I’m a newbie of pytorch and I like it a lot! But I have a problem with gradient of re-used variable
here is my code:
import torch as t
from torch.autograd import Variable as v
x0 = t.FloatTensor([2, 1]).view(1, 2)
x0 = v(x0, requires_grad=True)
for _ in range(step):
x2 = t.FloatTensor([[1, 2], [1, 2]])
x2 = v(x2, requires_grad=True)
x0 = t.mm(x0, x2)
y = v(t.FloatTensor([[1, 2], [3, 4]]))
z = t.mm(x0, y)
is gradient of x2 accumulated by every step? why gradient of x0 is None? and how can we get gradient of x0 for every step? Thanks a lot!
because you redefined x0. the second x0 is not really the x0 you defined the first time. it is not really reusing thje same variable, but redefining a symbol to be a different variable. your new variable here is an intermediate results, which do not retain gradients by default. you can call retain_grad() on it to get grad http://pytorch.org/docs/master/autograd.html#torch.autograd.Variable.retain_grad.

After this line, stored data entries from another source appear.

Formula & Space group & System & Functional & Remark & Result \\
\hline
K2RuMoO6 & P4/mmm & neutral K vacancy, 30-atom cell & r2SCAN & - & density of states within about 0.4 eV of the Fermi level 0.315 states/eV per atom \\
Pt4GeSi & Cmmm & - & r2SCAN & - & density of states within about 0.4 eV of the Fermi level 0.251 states/eV per atom \\
rhombohedral GaSb₂Sc & R3̄m & Ga-site Zn, 14.3% Zn & revPBE & - & density of states within about 0.4 eV of the Fermi level 0.644 states/eV per atom \\
monoclinic IrNi₃Si₄ & Pm & - & PBE & - & density of states within about 0.4 eV of the Fermi level 0.284 states/eV per atom \\
cubic Hg₃Zr & Pm3̄m & Zr-site Cu, 1 in 8 & PBE & doubtful & density of states within about 0.4 eV of the Fermi level 0.650 states/eV per atom \\
tetragonal LaNi₂P₂ & I4/mmm & P-site S, 25% S & LDA & - & density of states within about 0.4 eV of the Fermi level 0.625 states/eV per atom \\
monoclinic GeNiPdSi & Pm & neutral Ni vacancy (site 2 of 2), 32-atom cell & PBE & - & density of states within about 0.4 eV of the Fermi level 0.290 states/eV per atom \\
monoclinic C₅N₃Nb₄Ta₃V & Cm & - & PBE & - & density of states within about 0.4 eV of the Fermi level 0.581 states/eV per atom \\
MoAl5 & R-3c & - & PBE & - & density of states within about 0.4 eV of the Fermi level 0.257 states/eV per atom \\
monoclinic Hf₃SSe₇Ta & Cm & - & PBE+D3(BJ) & - & density of states within about 0.4 eV of the Fermi level 0.289 states/eV per atom \\
bcc molybdenum & - & - & r2SCAN & - & density of states within about 0.4 eV of the Fermi level 0.591 states/eV per atom \\
hexagonal Si₃Ti₂Zr₃ & P6₃/mcm & neutral Zr vacancy, 32-atom cell & r2SCAN & - & density of states within about 0.4 eV of the Fermi level 0.587 states/eV per atom \\
tetragonal Pb₂Pd & I4/mcm & Pd-site Zn, 1 in 8 & PBE & - & density of states within about 0.4 eV of the Fermi level 0.464 states/eV per atom \\
Pt4S3Se4Te & Pm & - & PBE+D3(BJ) & - & density of states within about 0.4 eV of the Fermi level 0.235 states/eV per atom \\
trigonal ordered Sn₀.₂₅Si₀.₂₅Ge₀.₅ & P3m1 & Ge-site As (next to 1 Ge and 3 Sn), under +2% of biaxial strain in the (0001) plane, 12.5% As & LDA & - & density of states within about 0.4 eV of the Fermi level 0.222 states/eV per atom \\
TaWO4 & Cmmm & - & PBEsol & - & density of states within about 0.4 eV of the Fermi level 0.425 states/eV per atom \\
ZrBr3 & P63/mcm & Ti substituting for Zr, 1 in 6 & LDA & doubtful: the average over energy may be far from the value at the Fermi level itself, and can even change the other way & density of states within about 0.4 eV of the Fermi level 0.332 states/eV per atom; spin polarisation near the Fermi level 26.84 % \\
orthorhombic Al₃Mg₅ & Amm2 & - & PBE & - & density of states within about 0.4 eV of the Fermi level 0.416 states/eV per atom; highest zone-centre vibration of the computed cell 289.7 cm⁻¹; energy of mixing from Mg and Al in the P63/mmc structure 4.342 meV/atom \\
orthorhombic Ir₂NiRuSi₈ & Cmmm & - & LDA & - & density of states within about 0.4 eV of the Fermi level 0.355 states/eV per atom \\
HfZrNbN3 & I4mm & - & r2SCAN & - & density of states within about 0.4 eV of the Fermi level 0.320 states/eV per atom \\
orthorhombic ordered W₀.₅Mo₀.₅C & Pmm2 & - & PBE & - & density of states within about 0.4 eV of the Fermi level 0.194 states/eV per atom \\
L10 AgAu & P4/mmm & - & PBE & - & density of states within about 0.4 eV of the Fermi level 0.277 states/eV per atom; shear modulus (Hill average) 27.38 GPa; Young's modulus (Hill average) 76.11 GPa; energy of mixing from Ag and Au in the Fm-3m structure -61.71 meV/atom \\
cubic CGe₃Si₄ & P4̄3m & neutral C self-interstitial, 32-atom cell & LDA & - & density of states within about 0.4 eV of the Fermi level 0.203 states/eV per atom \\
hexagonal tantalum monoarsenide & P6̄m2 & As-site C, under +1.5% of biaxial strain in the (0001) plane, 5.56% C & PBE & - & density of states within about 0.4 eV of the Fermi level 0.258 states/eV per atom \\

Thanks for your reply! Now I know how to obtain gradient for every step.
But I’m still wondering, after I changed x0 for every step, when I do backward and apply gradient to variables by step(), still the original x0 (first defined x0) will be updated but just I can’t print out its gradient, right?
That’s right. Just think of them as regular Python objects. The symbol name is just a pointer.
You solve my confusion, thanks a lot!